Sometimes they run to make themselves more famous, and thus more marketable. Others, though, do it because they think they have something important that needs to be said. Sen. Lindsey Graham may fall into that second category.

Graham says that there's a "98.6 percent chance" that he will run for president, even though he has to know that there's a 99.6 percent chance that he would lose. However, he seems genuinely motivated by the opportunity to say some things that need saying, at least in his mind.

On foreign policy, he wants to push the country and his party even further to the right, having seldom if ever encountered a situation that couldn't be improved by bombing or invading another country. Running as a Republican, that's not exactly a message that will be unwelcome, or that needs another person to say it.

But on immigration?

"You would have a long, hard path to citizenship... but I want to create that path because I don't like the idea of millions of people living in America for the rest of their lives being the hired help," he added. "That's not who we are."

That's exactly right.

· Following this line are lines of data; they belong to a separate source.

Ni_i diffusion in hexagonal BN (net charge 0) was studied in hybrid DFT (HSE06), where its Em in the (0 0 1) plane equals 0.01 eV.

The (103) surface of SmRu2Ge2 (I4/mmm) (ending in Ru over Ge) was studied in DFT (r2SCAN), where its E_surf equals 1.54 J/m^2.

The (101) face of ZnBa2N2 (No. 139) (terminated by Ba over N, from the bulk band edges) was studied in hybrid DFT (HSE06) (remark: The ionisation energy lies outside the usual range, so it may be wrong), where its EA equals 0.69 eV.

The point defect V_O in ordered Cd0.2Zn0.8O (No. 119) (4f site at (0, 0.5, 0.06), at the chemical potential limit giving the lowest defect formation energy) was studied in r²SCAN with HSE06 band edges (remark: further charges may be stable), where its defect formation energy ΔHD,q (q = +2, EF = EV) equals -1.63 eV and its defect formation energy ΔHD,q (q = 0, EF = EV) equals 0.45 eV.

Ag3Cu3P2S8 (P1) was studied in r²SCAN with HSE06 band edges (remark: only lower bounds), where its p-type pinning energy E_pin(p) − E_VBM equals -0.74 eV and its n-type doping limit below the CBM equals 1.37 eV.

Within r²SCAN+rVV10, a randomly substituted solid solution of Cu0.25Ag0.75InTe2 (No. 122) is found to have a mixing energy of 3.0 meV atom⁻¹, an interaction parameter Ω of 0.063 eV per shared site, a density of 5.97 g cm⁻³ and a volume expansion relative to Vegard's rule of -0.1 %.

Within DFT (r2SCAN), CuAg2PSe4 (No. 82) is found to have an energy above hull (E_hull) of 13 meV atom⁻¹, an E_coh per atom of 3.06 eV per atom and a density of 5.57 g cm⁻³.

Within DFT (r2SCAN), the (101) face of Al2Eu3P4 (No. 15) (terminated by Al over P) is found to have an E_surf of 0.65 J/m^2.

The (100) face of RuPr3O7 (No. 38) (terminated by 2 O over PrRu and, on the other side, terminated by Pr2O3 over 2 O) was studied in DFT (r2SCAN), where its average surface energy equals 1.23 J/m^2, its filled surface-state position with respect to the VB maximum equals 0.74 eV and its average isotropic surface stress (positive = tensile) equals 0.2 N/m.

Within DFT (r2SCAN), the (110) face of filled β-Mn-type Pd2Mo3N (terminated by 2 Mo over 2 Pd) is found to have a work function of 4.41 eV.

A neutral Fe vacancy in MnFe2Ge3 (Cmmm) (Fe-rich) was studied in DFT (r2SCAN), where its formation energy before relaxation equals 1.13 eV and its net magnetic moment change Δμ equals 1.6 μB.

The (100) face of Mo2V5 (No. 12) (terminated by V over Mo, V and V and, on the other side, terminated by Mo over V and V) was studied in DFT (r2SCAN), where its average surface energy equals 2.98 J/m^2 and its average isotropic surface stress (positive = tensile) equals 2.4 N/m.

Within PBE0, the (Be_Ga–Hf_Ga) defect complex in β-Ga2O3 is found to have an E_bind for Be_Ga^{0} + Hf_Ga^{+} → (Be_Ga-Hf_Ga)^{+} (positive = bound) of 0.11 eV and an E_bind for Be_Ga^{-} + Hf_Ga^{+} → (Be_Ga-Hf_Ga)^{0} (positive = bound) of 0.58 eV.

A random alloy of Ni0.25Mg1.75GeO4 (Fd-3m) was studied in r²SCAN+U, where its mean atomic volume equals 10.0 Å³/atom.

The point defect Ag_i in β-Si3N4 was studied in hybrid DFT (HSE06), where its zero-phonon line for hole capture in charge state 0 equals 4.51 eV, its E_rel (h⁺ capture at q = 0) equals 0.83 eV, its mean phonon energy ħω for hole capture at q = 0 equals 77 meV, its lower bound on the HR factor for hole capture at charge 0 equals 10.7, its classical barrier for nonradiative hole capture in charge state 0 equals 4.11 eV and its Eem (radiative h⁺ capture, initial charge 0) equals 3.69 eV.

Within DFT (r2SCAN), the (110) surface of GaAlTeO6 (P42nm) (ending in 3 O over Ga2Al2Te2O6) is found to have a filled surface-state position with respect to the VB maximum of 1.14 eV, an energy of the lowest unoccupied surface state below the CBM of 1.00 eV and a half the trace of the surface stress tensor (tensile positive) of 0.9 N/m.

Within DFT (r2SCAN), the neutral point defect V_Y in In8CoY2 (No. 123) (Y-rich regime) is found to have a formation enthalpy of 2.24 eV.

The (011) face of TaBa3As3O (No. 62) (terminated by BaAs over BaAs and TaO, from the bulk band edges) was studied in r²SCAN+rVV10, where its EA equals 2.29 eV.

The (001) surface of Ba3Lu2O6 (I4/mmm) (ending in O over Ba, from the bulk band edges) was studied in DFT (r2SCAN), where its EA equals 1.55 eV.

Sn_i diffusion in garnet Al5Y3O12 (net charge +4) was studied in DFT (r2SCAN) (remark: r2SCAN's barrier changed by -0.30 eV from the smaller supercell to the larger, so it may not be converged in the cell's size; In r2SCAN a form with the displaced host atom further from the guest, or the host further rearranged, lies up to 0.2 eV below the lowest compact form), where its migration barrier for 3D diffusion equals 1.94 eV.

The point defect V_O in GaNaO2 (No. 33) (Wyck. 4a, frac. coords. 0.04 0.59 0.36, most defect-favoring growth limit) was studied in r²SCAN with HSE06 band edges (remark: further charges may be stable), where its defect formation enthalpy with the Fermi energy at midgap equals 0.54 eV.

TiMnSe4 (No. 10) was studied in r²SCAN+rVV10, where its calculated bandgap in the monolayer limit equals 0.00 eV.

The (201) face of InPd2La2 (No. 127) (terminated by Pd over La) was studied in DFT (r2SCAN), where its change in distance of the outermost Pd atoms from the slab midplane on relaxation equals -0.31 Å.

The (111) face of double perovskite NbInBa2O6 (terminated by a half-occupied layer of In over BaO3, from the bulk band edges) was studied in hybrid DFT (HSE06), where its EA equals -0.10 eV.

Crystal	Symmetry	System	observed	Theory	Result
Bi2Sb2S3Te3	-	nanosheet	-	r2SCAN	unit-cell parameter a 4.155 Å; lattice parameter b 7.112 Å; vertical distance between the top and bottom atoms 7.737 Å
YAsO	Cm	S_O center, 1 out of 10	-	PBEsol	unit-cell parameter a 5.594 Å; lattice parameter b 14.22 Å; lattice constant c 4.029 Å; average distance from the dopant site to its 4 nearest neighbors 2.513 Å; relative change in volume per atom 3.678 %
CoRuV6	Pm-3	Cu_Co center, 1 out of 4	-	r2SCAN	unit-cell parameter a 4.693 Å; average distance from the dopant site to its 12 nearest neighbors 2.651 Å; relative change in volume per atom 0.509 %
MoWTi2Te8	Pmm2	Nb_Mo center, 1 out of 4	-	rVV10	unit-cell parameter a 3.679 Å; lattice parameter b 13.89 Å; lattice constant c 6.452 Å; average distance from the dopant site to its 6 nearest neighbors 2.832 Å; relative change in volume per atom 0.496 %
In2Zn2MgO6	Cm	-	-	PBEsol	unit-cell parameter a 5.926 Å; lattice parameter b 3.422 Å; lattice constant c 13.95 Å; volumetric mass density 5.702 g cm⁻³; mean nearest-neighbor separation 2.006 Å; avg. distance from In to its 5 NNs 2.142 Å
CuMgCa	Pbcm	-	-	r2SCAN	unit-cell parameter a 5.795 Å; lattice parameter b 7.844 Å; lattice constant c 6.065 Å
wurtzite ZnS	-	Te_S center, 25% Te doping	-	HSE06	unit-cell parameter a 3.963 Å; lattice constant c 6.500 Å; average distance from the dopant site to its 4 nearest neighbors 2.581 Å; relative change in volume per atom 10.59 %
HgPbBaO2Br2	Cm	Cu_Hg center, 1 out of 4	-	r2SCAN	unit-cell parameter a 11.95 Å; lattice parameter b 4.148 Å; lattice constant c 8.270 Å; average distance from the dopant site to its 2 nearest neighbors 1.845 Å; relative change in volume per atom -1.573 %
Ag2CdSnSe4	Pm	Cl substituting for Se (site 1 of 4), 6.25% Cl	-	r2SCAN	unit-cell parameter a 7.021 Å; lattice parameter b 4.338 Å; lattice constant c 7.445 Å; average distance from the dopant site to its 4 nearest neighbors 2.763 Å; relative change in volume per atom 0.231 %
stannite Cu2CdGeSe4	I-42m	Hg substituting for Cd, 1 in 5	-	r2SCAN	unit-cell parameter a 5.776 Å; lattice constant c 11.08 Å; average distance from the dopant site to its 4 nearest neighbors 2.683 Å; relative change in volume per atom 0.127 %
Ba3MgO	Pm-3m	Zn substituting for Mg, 1 in 8	-	r2SCAN	unit-cell parameter a 5.573 Å; average distance from the dopant site to its 12 nearest neighbors 3.891 Å; relative change in volume per atom -0.881 %
ZnPd3O6	Cmmm	-	-	r2SCAN	unit-cell parameter a 7.118 Å; lattice parameter b 9.903 Å; lattice constant c 3.113 Å
tetragonal InAgSe2	-	Co_In center, 1 out of 8	-	r2SCAN	unit-cell parameter a 6.083 Å; lattice constant c 11.83 Å; average distance from the dopant site to its 4 nearest neighbors 2.389 Å; relative change in volume per atom -2.492 %
Al3Ag2	C2/m	-	-	r2SCAN	unit-cell parameter a 4.902 Å; lattice parameter b 13.85 Å; lattice constant c 3.020 Å; volumetric mass density 6.038 g cm⁻³; mean nearest-neighbor separation 2.726 Å; avg. distance from Ag to its 12 NNs 2.864 Å
Ba4TeSeI2	Cmmm	-	-	r2SCAN	unit-cell parameter a 9.752 Å; lattice parameter b 13.79 Å; lattice constant c 4.865 Å; volumetric mass density 5.127 g cm⁻³; mean nearest-neighbor separation 3.398 Å; avg. distance from Se to its 6 NNs 3.352 Å
Ba2GeP2	P2_1/c	B_Ge center, 1 out of 8	-	r2SCAN	unit-cell parameter a 8.584 Å; lattice parameter b 9.591 Å; lattice constant c 7.493 Å; average distance from the dopant site to its 3 nearest neighbors 2.002 Å; relative change in volume per atom -1.171 %
Heusler GaNi2Sc	-	-	a = 6.025 Å	r2SCAN	unit-cell parameter a 5.987 Å; volumetric mass density 7.181 g cm⁻³; mean nearest-neighbor separation 2.593 Å; shortest interatomic distance 2.593 Å
ZnCaAsCl	-	Te_Cl center in a sheet, 1 out of 8	-	r2SCAN	unit-cell parameter a 4.133 Å; vertical distance between the top and bottom atoms 10.40 Å; average distance from the dopant site to its 3 nearest neighbors 2.984 Å; relative change in area per atom 0.000 %
epsilon-Ti2N	P4_2/mnm	substitutional vanadium on the Ti site, 25% V doping	-	r2SCAN	unit-cell parameter a 4.868 Å; lattice constant c 2.987 Å; average distance from the dopant site to its 3 nearest neighbors 1.998 Å; relative change in volume per atom -3.865 %
Sr2HfTiO6	C2/m	V substituting for Ti, 1 in 4	-	HSE06	unit-cell parameter a 9.735 Å; lattice parameter b 5.648 Å; lattice constant c 5.668 Å; average distance from the dopant site to its 6 nearest neighbors 1.936 Å; relative change in volume per atom -0.435 %
Li2Mg2BiAs	P-4m2	In substituting for Mg, 1 in 8	-	r2SCAN	unit-cell parameter a 4.585 Å; lattice constant c 6.549 Å; average distance from the dopant site to its 10 nearest neighbors 3.109 Å; relative change in volume per atom 2.100 %
antifluorite Na2Se	-	As_Se center, 1 out of 8	-	r2SCAN	unit-cell parameter a 6.792 Å; average distance from the dopant site to its 8 nearest neighbors 2.976 Å; relative change in volume per atom 1.122 %
Cu3NiPt2	I4_1/amd	-	-	r2SCAN	unit-cell parameter a 3.714 Å; lattice constant c 22.06 Å; volumetric mass density 13.96 g cm⁻³; mean nearest-neighbor separation 2.569 Å; shortest interatomic distance 2.559 Å
Os3Ag3K3I2Cl16	P1	near configuration	-	PBEsol	unit-cell parameter a 8.656 Å; lattice parameter b 9.872 Å; lattice constant c 9.873 Å; shortest I···I pair distance d_min 3.714 Å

DFT (PBEsol) run on Mn2IrRh2PtAl2 (P-4m2) finished: lowest zone-center optical phonon frequency (negative if imaginary) = 100.8 1/cm
EV93 run on Ge2SeTe (Cm) (remark: doubtful) finished: me* = 0.22 m_e
hybrid DFT (HSE06) run on pyrochlore Lu2V2O7, ferromagnetic finished: magnetic moment = 0.2 μ_B/atom [lab value: Lu2V2O7 (Fd-3m): net moment 0.176 μB/atom (at 5 K, by magnetisation measurements, on a polycrystal)]
hybrid DFT (HSE06) run on Y3AsO6 (R-3) (remark: doubtful: it includes the strain energy of another functional's geometry) finished: formation energy from the elements = -3.0 eV atom⁻¹
DFT-LDA run on Au5In2Sn2 (P-3m1), at 1 GPa (remark: doubtful: it relaxed to a cell whose proportions differ from the given one's by over 8%) finished: volume per atom = 20 Å3/atom
DFT (PBEsol) run on cubic double perovskite ScPb2TaO6, at 6 GPa finished: orientationally averaged effective hole mass (harmonic average) = 0.433 m_e
optB86b-vdW run on Sc2RuPd (Fm-3m) finished: volume per atom = 17 Å3/atom
TPSS run on Co2TaSi2 (I4/mmm) finished: N(E) within ~0.2 eV of EF = 0.451 states/eV per atom
PET-OMat-S (machine-learned potential) run on MoPd3 (P6_3/mmc) finished: K0 = 212 GPa
DFT (r2SCAN) run on SrAl2O4 (P21), -1% biaxial strain in the (100) plane finished: me* = 0.43 m_e
HSE06+BSE run on ilmenite-type MgGeO3 finished: real part of the complex refractive index at 589 nm with excitonic effects = 1.899 [lab value: MgGeO3 (phase not stated): refractive index 1.741 (at 589 nm, least principal value)]
optPBE-vdW run on Pd4Ge (P-1) finished: N(E) within ~0.2 eV of EF = 0.501 states/eV per atom
PBEsol+D3(BJ) run on LaO2 (Fm-3m) (remark: doubtful: a missing or small moment may come from starting with too little spin, or none) finished: N(E) within ~0.2 eV of EF = 1.887 states/eV per atom, average band velocity magnitude at EF = 1.644 10⁵ m/s
DFT-LDA run on tetragonal SrHfO3, -1.5% [110] uniaxial strain (remark: doubtful) finished: orientationally averaged effective hole mass (harmonic average) = 0.733 m_e
TM run on PuSb (Pm-3m) finished: formation energy from the elements = -0.8 eV atom⁻¹ [lab value: PuSb (Fm-3m): formation enthalpy -150 kJ/mol, or -0.77732 eV/atom (298 K)]
LDA+U run on Eu2H3Cl (P-3m1), (0001)-plane biaxial strain: +2.4%, cell clamped out of plane finished: largest atomic spin magnetic moment = 6.742 Bohr magnetons
PET-OMat-S (machine-learned potential) run on LaIr2SnSi (I4mm) finished: volume per atom = 20 Å3/atom
DFT (r2SCAN) run on Cu2Al (I4/mmm), using the Ni2Al cell parameters (remark: doubtful) finished: VRH Poisson's ratio = 0.372, vL (polycrystal) = 5.974 km s⁻¹
hybrid DFT (HSE06) run on coesite (SiO2) (C2/c), -2% isotropic strain within the (100) plane finished: strong-absorption onset (α = 10 μm⁻¹) = 9.470 eV, reflectance R at λ = 589 nm = 4.738 %, refractive index at 589 nm = 1.556, imaginary refractive index (589 nm) = 0.000, refractive index at 193 nm = 1.655, imaginary refractive index (193 nm) = 0.000 [lab value: unstrained SiO2 (coesite, C2/c): refractive index 1.596 (single value)]
HSE06+BSE run on KClF6 (R-3m), +0.8% biaxial strain in the (11-20) plane finished: ground-state direct-exciton binding energy = 2.805 eV, lowest dipole-allowed exciton energy = 2.493 eV
hybrid DFT (HSE06) run on Pt2Al (P6_3/mmc) finished: N(E) within ~0.2 eV of EF = 0.206 states/eV per atom
DFT-LDA run on ZnAs2 (Pa-3) (remark: doubtful) finished: energy relative to the P-3m1 phase = 29.98 meV per atom
DFT (PBEsol) run on VBSbO (P4/nmm) finished: volume per atom = 15 Å3/atom
DFT (PBEsol) run on SrTiN2O8 (C2/c) (remark: doubtful) finished: me* = 3.12 m_e
PET-MAD-S 1.6 (machine-learned potential) run on Pd5Ag2As (I4/mmm) (remark: doubtful: it relaxed to a cell whose proportions differ from the given one's by over 8%) finished: K0 = 137 GPa
hybrid DFT (HSE06) run on Li7TaO6 (R3), +1.5% shear strain between [11-20] and [1-100] finished: computed VBM–CBM gap = 6.1 eV
DFT-LDA run on TiMnSb (P4/nmm), +2.25% [001]/[100] shear strain finished: N(E) within ~0.2 eV of EF = 0.535 states/eV per atom
hybrid DFT (HSE06) run on MgBe3Se4 (P-43m), +3% isotropic strain within the (001) plane finished: computed VBM–CBM gap = 3.4 eV
DFT (PBEsol) run on AgBaOH (P4/nmm) finished: volume per atom = 15 Å3/atom
PET-MAD-S 1.6 (machine-learned potential) run on AgCu5 (P-62m) (remark: without LO-TO splitting) finished: highest-frequency Γ mode without LO–TO splitting = 233 1/cm
HSE06+D3(BJ) run on ZrSn3S6Te2 (P3m1) finished: computed VBM–CBM gap = 0.0 eV
DFT (PBEsol) run on HgBi2O4 (C2/m) finished: static dielectric constant = 21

Without a path to citizenship, we consign 11 million people to perpetual second-class citizenship, eligible to do the hard, dirty jobs that the rest of us don't want to do while never having the chance to get a college degree, vote or become full-fledged members of society. As Graham puts it, "that's not who we are."

And if the Republicans don't change their party line on that issue, Graham says, they commit political suicide. "The only way we lose (in 2016) is if we beat ourselves," Graham says, "and we're getting creamed with non-white voters." Given demographic trends, the situation will  get worse with each additional presidential cycle.

That is not going to be a popular position in GOP presidential debates, to say the least. The modern Republican Party is built on a foundation of rigid conformity to the party line, and it does not tolerate apostasy very well. Just ask Marco Rubio, who has had to beat a hasty retreat on immigration in order to return to the good graces of the party base.

But somebody in the party has to push back. Somebody in the party has to say the things that need to be said and more importantly that need to be heard, and that person is almost always somebody like Graham, who doesn't stand a real chance of winning and thus risks little by offering candor. (Bernie Sanders is playing a similar role for the Democrats this cycle.)

Graham would not make a good president. But that doesn't mean that he can't do his party and his country a great service by playing a very different but necessary role as speaker of inconvenient truths.